Dozens of spouses and partners of non-EEA nationals who came to Ireland on “critical skills” and “general work” permits gathered outside Leinster House on Tuesday afternoon to deliver a petition calling for a more streamlined system to enable access to the labour market.
The petition, which has been signed by nearly 6,500 people, highlights that long delays in visa registrations, a lack of awareness among employers and “ineffective policies” has made it “almost impossible” for Stamp 3 holders to find jobs.
The Stamp 3 permit is given to non-EU nationals who join their non-EU spouse or partner legally working in Ireland. It does not allow holders to enter the labour market but does allow them to apply for work. If offered a job they can apply for a Stamp 1 work permit. However, many employers believe Stamp 3 holders cannot apply for work, the group has said.
The campaign has called for the introduction of a new stamp that directly acknowledges the legal status of dependent family members who are entitled to apply for jobs. Dependent families should not need to apply for a second work permit and the registration time for permits should not exceed two weeks, according to the campaign.

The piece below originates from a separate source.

We ran DFT-LDA on Au5Fe (Cmmm, orthorhombic) and found that its mean density of states in a window of roughly ±0.2 eV centred on EF is 1.049 states/eV per atom, its electron spin polarization in an energy window around EF is -70.94 % and its maximum atom-resolved spin moment is 3.005 Bohr magnetons. When ZnNb5 (P-62m, hexagonal) (in the Zr5Zn lattice) is calculated with r2SCAN meta-GGA, the mean density of states in a window of roughly ±0.2 eV centred on EF is 1.325 states/eV per atom. We ran DFT (PBEsol) on Nb2SiP (P4mm, tetragonal) and found that its mean density of states in a window of roughly ±0.2 eV centred on EF is 0.494 states/eV per atom, its mean carrier speed at the Fermi energy is 4.315 10⁵ m/s, its GH is 90.63 GPa, its VRH-averaged elastic modulus E is 229.4 GPa, its elastic constant C11 is 253.5 GPa and its elastic constant C12 is 93.87 GPa. When ZrHfY (P3m1, trigonal) is calculated with DFT (PBEsol), the mean density of states in a window of roughly ±0.2 eV centred on EF is 1.516 states/eV per atom, the mean carrier speed at the Fermi energy is 2.926 10⁵ m/s, the GH is 29.91 GPa, the VRH-averaged elastic modulus E is 78.85 GPa, the elastic constant C11 is 120.7 GPa and the elastic constant C12 is 60.10 GPa. When LaTiPt2Ge2 (P-3m1) (on the lattice of LaScPt2Ge2) is calculated with MS-B86bl, the mean density of states in a window of roughly ±0.2 eV centred on EF is 0.656 states/eV per atom. When Cu2Mg2Ca (I4/mmm, tetragonal) is calculated with optB88-vdW, the mean density of states in a window of roughly ±0.2 eV centred on EF is 0.480 states/eV per atom. We ran DFT (PBEsol) on ZnCuLaGe2 (I-4m2, tetragonal) and found that its mean density of states in a window of roughly ±0.2 eV centred on EF is 0.427 states/eV per atom, its Drude plasma energy ħω_p averaged over directions is 3.995 eV, its in-plane Drude plasma frequency is 3.763 eV, its Drude plasma frequency for light polarized along c is 4.424 eV, its ρ0λ averaged over transport directions is 17.57 10⁻¹⁶ Ω m² and its in-plane ρ0 × λ (⊥ c) is 19.64 10⁻¹⁶ Ω m². We ran DFT (PBEsol) on SrAgBi (I41md) and found that its mean density of states in a window of roughly ±0.2 eV centred on EF is 0.331 states/eV per atom. We ran r2SCAN+rVV10 on NiCo2VTa2 (C2/m, monoclinic) and found that its mean density of states in a window of roughly ±0.2 eV centred on EF is 0.941 states/eV per atom. We ran TASK on AlPt2Ni2 (C2/m, monoclinic) and found that its mean density of states in a window of roughly ±0.2 eV centred on EF is 1.029 states/eV per atom. We ran LAK on MoOBr2I2 (C2/m, monoclinic) and found that its mean density of states in a window of roughly ±0.2 eV centred on EF is 0.284 states/eV per atom. We ran HSE06 hybrid DFT on SrMgCu2Hg2 (P-3m1) and found that its mean density of states in a window of roughly ±0.2 eV centred on EF is 0.346 states/eV per atom, its GH is 19.84 GPa, its VRH-averaged elastic modulus E is 52.61 GPa, its elastic constant C11 is 97.23 GPa, its elastic constant C12 is 53.38 GPa and its elastic constant C13 is 26.80 GPa. We ran HSE06 hybrid DFT on ordered TaSi0.5Ge0.5 (P2/m, monoclinic) and found that its mean density of states in a window of roughly ±0.2 eV centred on EF is 0.318 states/eV per atom, its mean carrier speed at the Fermi energy is 9.482 10⁵ m/s, its GH is 94.05 GPa, its VRH-averaged elastic modulus E is 241.3 GPa, its ν (Hill average) is 0.283 and its speed of sound (longitudinal, polycrystalline) is 5.108 km s⁻¹. When W (P6/mmm) is calculated with r2SCAN+rVV10, the mean density of states in a window of roughly ±0.2 eV centred on EF is 1.240 states/eV per atom and the mean carrier speed at the Fermi energy is 3.713 10⁵ m/s. When WZnF6 (P312, trigonal) is calculated with DFT-LDA (remark: doubtful: a missing or small moment may come from starting with too little spin, or none), the mean density of states in a window of roughly ±0.2 eV centred on EF is 1.531 states/eV per atom. When α-Ti (P63/mmc) (+1% uniaxial strain along [0001]) is calculated with DFT-LDA, the mean density of states in a window of roughly ±0.2 eV centred on EF is 1.140 states/eV per atom, the mean carrier speed at the Fermi energy is 2.695 10⁵ m/s, the E_strain is 0.862 meV per atom and the tension-positive uniaxial stress is 1.427 GPa.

Computed values

Compound & Symmetry & Theory & Spin magnetization [T] \\
\hline
Co2 Fe1 Ti1 & P4/mmm, No. 123 & r²SCAN + spin-orbit coupling & 1.32 \\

The group has also called on the State to adopt a system similar to the UK or Denmark or the European Blue Card permit under which spouses can enter the labour market. Ireland is one of the only countries in the EU which does not allow spouses or partners of highly-skilled workers to have direct access to employment and self-employment.
Yulia Ghumman moved to Ireland near four years ago after her husband, who is a doctor, was offered a job here. Originally from Ukraine, Ms Ghumman was working in real estate in Latvia before moving to Ireland but has been unable to find work despite applying for numerous jobs.
“When we were preparing to come here we were told it would be easy to get a job, that it’s no problem. The vast majority of us had left our own rewarding careers in other countries to join partners and spouses working in Ireland. Many of us feel if we had known the barriers we would face accessing work we would have gone to a different country.”
“We’re not homemakers; we’re modern families, we’re modern females. We want to be part of the society and we want to feel like our voice matters in this country.”
Ankita Ahluwalia worked in human resources for a decade before moving to Ireland with her partner last January. She’s found that employers prefer to avoid the “complicated” logistics of interviewing a Stamp 3 holder.
“The worst thing about being in this situation in losing financial independence. Before moving here I didn’t have to rely on my partner for money and it’s pathetic because I feel helpless and have to depend on somebody else. I want to support my partner’s career but at the same time it’s difficult when I can see my own career disappearing slowly.”
Labour Senator Kevin Humphreys said the block booking of visa appointments by internet ‘bot’ programmes was creating an added barrier for Stamp 3 holders looking to work. He also warned that foreign investment companies were providing misleading information about spousal visas in order to secure contracts with non-EEA skilled workers.
“It’s not good enough encouraging one partner to come over and then refuse somebody else access to work,” he said. “It just shouldn’t be allowed.”